Tuesday, July 19, 2011

What Will You Bring?


I woke up this morning, in bed, on top of my sheets, wearing next to nothing.  No...it was not a traumatic night...it was a hot night.  And not hot in a fun sexual way...but hot as in the overnight low was probably 80 degrees.

My alarm went off at 7am, but I'd already been awake, tossing and turning.  I had been dreaming about fishing...up north (not at my grampa's cabin, but with his fishing gear).  Anyhow, I laid awake in bed, and despite being awake, hit snooze on my alarm several times before actually getting out of bed.  

As I laid there, I thought about what I was going to bring to this day.  Everyone has an obligation to bring something to each day...but it should ultimately be their decision.  (note: the word obligation is a big one...it might not be the word I am looking for, as I don't like feeling obligated to anyone).  Regardless, in order for society to work (better), we all need to contribute something positive each day.  What was my contribution going to be?

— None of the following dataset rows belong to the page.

Computed values

## TaFeCoNi [Pmmm]
r²SCAN results
modulus of rigidity: 115 GPa
Young's modulus: 295 GPa
ν: 0.28
ρ<sub>calc</sub>: 12.1 g/cm³
bulk modulus under hydrostatic loading: 226 GPa
elastic anisotropy (universal index): 1.0

## CrNiAl<sub>2</sub> [P4/mmm, #123]
r²SCAN results
modulus of rigidity: 77.2 GPa
Young's modulus: 192 GPa
ν: 0.24
ρ<sub>calc</sub>: 5.31 g/cm³
bulk modulus under hydrostatic loading: 124 GPa
elastic anisotropy (universal index): 4.0

## LaMgZnIn [F-43m]
r²SCAN results
modulus of rigidity: 18.1 GPa
Young's modulus: 48.6 GPa
ν: 0.35
ρ<sub>calc</sub>: 5.81 g/cm³
bulk modulus under hydrostatic loading: 52.4 GPa
elastic anisotropy (universal index): 0.09

## Fe2CoAl4 [I4/mmm]
r²SCAN results
modulus of rigidity: 79.4 GPa
Young's modulus: 193 GPa
ν: 0.22
ρ<sub>calc</sub>: 4.90 g/cm³
bulk modulus under hydrostatic loading: 112 GPa
elastic anisotropy (universal index): 1.1

## HfV2Mo [Immm]
r²SCAN results
modulus of rigidity: 61.8 GPa
Young's modulus: 160 GPa
ν: 0.29
ρ<sub>calc</sub>: 9.51 g/cm³
bulk modulus under hydrostatic loading: 127 GPa
elastic anisotropy (universal index): 0.18

## Ag<sub>3</sub>CrF<sub>7</sub> [Cm, #8]
r2SCAN+U results
modulus of rigidity: 14.4 GPa
Young's modulus: 40.0 GPa
ν: 0.39
ρ<sub>calc</sub>: 5.68 g/cm³
bulk modulus under hydrostatic loading: 58.4 GPa
elastic anisotropy (universal index): 0.87

## Fe2Pd8Zn [C2/m]
r²SCAN results
modulus of rigidity: 54.2 GPa
Young's modulus: 147 GPa
ν: 0.36
ρ<sub>calc</sub>: 10.8 g/cm³
bulk modulus under hydrostatic loading: 173 GPa
elastic anisotropy (universal index): 1.3

## AgAlSbS<sub>4</sub> [Imma, #74]
r²SCAN results
modulus of rigidity: 20.9 GPa
Young's modulus: 57.2 GPa
ν: 0.37
ρ<sub>calc</sub>: 4.33 g/cm³
bulk modulus under hydrostatic loading: 72.6 GPa
elastic anisotropy (universal index): 1.2

## Y<sub>6</sub>AgTe<sub>5</sub> [C2/m, #12]
r2SCAN+rVV10 results
modulus of rigidity: 33.7 GPa
Young's modulus: 85.1 GPa
ν: 0.26
ρ<sub>calc</sub>: 6.16 g/cm³
bulk modulus under hydrostatic loading: 60.0 GPa
elastic anisotropy (universal index): 1.6

## Ba2(CO3)F2 [Pbcn]
r²SCAN results
modulus of rigidity: 23.6 GPa
Young's modulus: 62.6 GPa
ν: 0.32
ρ<sub>calc</sub>: 4.82 g/cm³
bulk modulus under hydrostatic loading: 57.0 GPa
elastic anisotropy (universal index): 0.33

## MgCuAu2 [P4/mmm]
r²SCAN results
modulus of rigidity: 31.0 GPa
Young's modulus: 85.7 GPa
ν: 0.38
ρ<sub>calc</sub>: 12.7 g/cm³
bulk modulus under hydrostatic loading: 121 GPa
elastic anisotropy (universal index): 2.4

## Ca<sub>5</sub>InGa<sub>2</sub> [I4/mcm, #140]
r²SCAN results
modulus of rigidity: 20.4 GPa
Young's modulus: 50.5 GPa
ν: 0.24
ρ<sub>calc</sub>: 3.11 g/cm³
bulk modulus under hydrostatic loading: 32.2 GPa
elastic anisotropy (universal index): 1.0

## Cu<sub>3</sub>Ag [Pmmm, #47]
r²SCAN results
modulus of rigidity: 32.4 GPa
Young's modulus: 90.2 GPa
ν: 0.39
ρ<sub>calc</sub>: 9.56 g/cm³
bulk modulus under hydrostatic loading: 140 GPa
elastic anisotropy (universal index): 14

## TiSbS2 [R-3m]
r²SCAN results
modulus of rigidity: 26.6 GPa
Young's modulus: 71.3 GPa
ν: 0.34
ρ<sub>calc</sub>: 4.63 g/cm³
bulk modulus under hydrostatic loading: 73.2 GPa
elastic anisotropy (universal index): 5.1

## Sc<sub>2</sub>BiSb [P6<sub>3</sub>/mmc, #194]
r2SCAN+rVV10 results
modulus of rigidity: 40.7 GPa
Young's modulus: 102 GPa
ν: 0.25
ρ<sub>calc</sub>: 6.67 g/cm³
bulk modulus under hydrostatic loading: 69.1 GPa
elastic anisotropy (universal index): 0.49

## TiTa3W4 [Immm]
r²SCAN results
modulus of rigidity: 76.0 GPa
Young's modulus: 206 GPa
ν: 0.36
ρ<sub>calc</sub>: 16.6 g/cm³
bulk modulus under hydrostatic loading: 238 GPa
elastic anisotropy (universal index): 0.05

## Sc<sub>6</sub>WBi<sub>2</sub> [P-62m, #189]
r²SCAN results
modulus of rigidity: 43.9 GPa
Young's modulus: 109 GPa
ν: 0.24
ρ<sub>calc</sub>: 6.75 g/cm³
bulk modulus under hydrostatic loading: 70.1 GPa
elastic anisotropy (universal index): 0.17

## ScInTeO<sub>6</sub> [P-31c, #163]
r²SCAN results
modulus of rigidity: 76.9 GPa
Young's modulus: 199 GPa
ν: 0.30
ρ<sub>calc</sub>: 5.87 g/cm³
bulk modulus under hydrostatic loading: 157 GPa
elastic anisotropy (universal index): 0.17

## LaMgAg [P-62m, #189]
r²SCAN results
modulus of rigidity: 13.4 GPa
Young's modulus: 36.8 GPa
ν: 0.38
ρ<sub>calc</sub>: 5.70 g/cm³
bulk modulus under hydrostatic loading: 49.6 GPa
elastic anisotropy (universal index): 1.7

## SmPdPb [P-62m, #189]
r²SCAN results
modulus of rigidity: 34.8 GPa
Young's modulus: 92.4 GPa
ν: 0.33
ρ<sub>calc</sub>: 11 g/cm³
bulk modulus under hydrostatic loading: 89.7 GPa
elastic anisotropy (universal index): 1.0

## CsCl-type LiHg [Pm-3m, #221]
r²SCAN results
modulus of rigidity: 18.7 GPa
Young's modulus: 47.8 GPa
ν: 0.28
ρ<sub>calc</sub>: 9.61 g/cm³
bulk modulus under hydrostatic loading: 36.3 GPa
elastic anisotropy (universal index): 1.5

## CaAuSb [P6<sub>3</sub>/mmc, #194]
r²SCAN results
modulus of rigidity: 27.6 GPa
Young's modulus: 71.6 GPa
ν: 0.30
ρ<sub>calc</sub>: 7.75 g/cm³
bulk modulus under hydrostatic loading: 51.3 GPa
elastic anisotropy (universal index): 1.0

## Pd5AgSi [P4/mmm]
r²SCAN results
modulus of rigidity: 51.3 GPa
Young's modulus: 139 GPa
ν: 0.36
ρ<sub>calc</sub>: 10.3 g/cm³
bulk modulus under hydrostatic loading: 163 GPa
elastic anisotropy (universal index): 0.53

## TaFeGe [Pnma, #62]
r²SCAN results
modulus of rigidity: 86.8 GPa
Young's modulus: 225 GPa
ν: 0.30
ρ<sub>calc</sub>: 11.8 g/cm³
bulk modulus under hydrostatic loading: 184 GPa
elastic anisotropy (universal index): 0.93

## Ba8IrPdPt2 [Cmmm]
r²SCAN results
modulus of rigidity: 11.2 GPa
Young's modulus: 29.3 GPa
ν: 0.30
ρ<sub>calc</sub>: 5.73 g/cm³
bulk modulus under hydrostatic loading: 24.8 GPa
elastic anisotropy (universal index): 0.18

## Ti<sub>3</sub>Pt<sub>2</sub>Zn<sub>2</sub> [Cmmm, #65]
r²SCAN results
modulus of rigidity: 84.0 GPa
Young's modulus: 215 GPa
ν: 0.28
ρ<sub>calc</sub>: 10.4 g/cm³
bulk modulus under hydrostatic loading: 164 GPa
elastic anisotropy (universal index): 0.96

## TiNb<sub>3</sub>Al<sub>2</sub>C<sub>2</sub> [P3m1, #156]
r²SCAN results
modulus of rigidity: 122 GPa
Young's modulus: 297 GPa
ν: 0.22
ρ<sub>calc</sub>: 5.85 g/cm³
bulk modulus under hydrostatic loading: 176 GPa
elastic anisotropy (universal index): 0.07

## Zr2Ti3Bi2 [C2/m]
r²SCAN results
modulus of rigidity: 49.3 GPa
Young's modulus: 126 GPa
ν: 0.28
ρ<sub>calc</sub>: 8.10 g/cm³
bulk modulus under hydrostatic loading: 92.7 GPa
elastic anisotropy (universal index): 0.72

## iron monoaluminide [P4/mmm, #123]
r²SCAN results
modulus of rigidity: 56.9 GPa
Young's modulus: 146 GPa
ν: 0.28
ρ<sub>calc</sub>: 5.45 g/cm³
bulk modulus under hydrostatic loading: 105 GPa
elastic anisotropy (universal index): 12
measured: FeAl (B2, Pm-3m): Young's modulus = 261 GPa; FeAl (Pm-3m): density = 5.56 g/cm³, bulk modulus = 138 GPa (298 K, isothermal)

## HfNb<sub>2</sub>Cr<sub>8</sub>Al [R3m, #160]
r²SCAN results
modulus of rigidity: 82.7 GPa
Young's modulus: 221 GPa
ν: 0.33
ρ<sub>calc</sub>: 8.17 g/cm³
bulk modulus under hydrostatic loading: 220 GPa
elastic anisotropy (universal index): 0.10

## Rh<sub>4</sub>Si<sub>3</sub>As [Pm, #6]
r²SCAN results
modulus of rigidity: 97.6 GPa
Young's modulus: 252 GPa
ν: 0.29
ρ<sub>calc</sub>: 8.31 g/cm³
bulk modulus under hydrostatic loading: 195 GPa
elastic anisotropy (universal index): 0.36

## Sc<sub>4</sub>RhZn<sub>2</sub>In [R-3m, #166]
r²SCAN results
modulus of rigidity: 43.1 GPa
Young's modulus: 112 GPa
ν: 0.30
ρ<sub>calc</sub>: 5.79 g/cm³
bulk modulus under hydrostatic loading: 91.7 GPa
elastic anisotropy (universal index): 0.94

Endless amounts of energy and smiles?  I doubt it.  I'm so effing tired...and have been for a while.  Laughter?  Ideally, yes.  But who can make that guarantee?  I laid there a while longer, thinking about how I could pose this as a facebook question, but then felt all too self-righteous like a Buddhist poser or something. 

My genuine self.  That's what I will bring today.  I try to bring my genuine most real self everyday, and I think I do a pretty decent job of it (those who've seen my mood swing can attest that I don't always hold back my emotions).  If I bring my true, most genuine real self to the world today, I have to believe that things will be okay.  

Everything happens for a reason, whether it is part of God's plan or it's just in the stars.  Even the things that really suck (natural and unnatural disasters) happen for a reason.  If I didn't believe that, I don't think I'd make it.  I don't know why things happen as they do, and I don't know why I react and feel the way that I do.... but for now, all I can do is take it in stride.  All I can do is accept my feelings and the world around me as they are.  Yes, things need to change (my feelings and the world), but being too quick to judge isn't going to get anyone anywhere. 

I really believe that in this world, love is a crucial component to making things work, grow, inspire, and be.  It may not be love from another, but loving one's self is a good place to start.  In the end, that's all we really have.


1 comment:

Greg Laden said...

I don't think everything happens for a reason, and as an atheist I'm not too interested in gods plan and all, but I do know that the reason that I love you and cherish our friendship is because you always bring your genuine self to the day, as far as I know.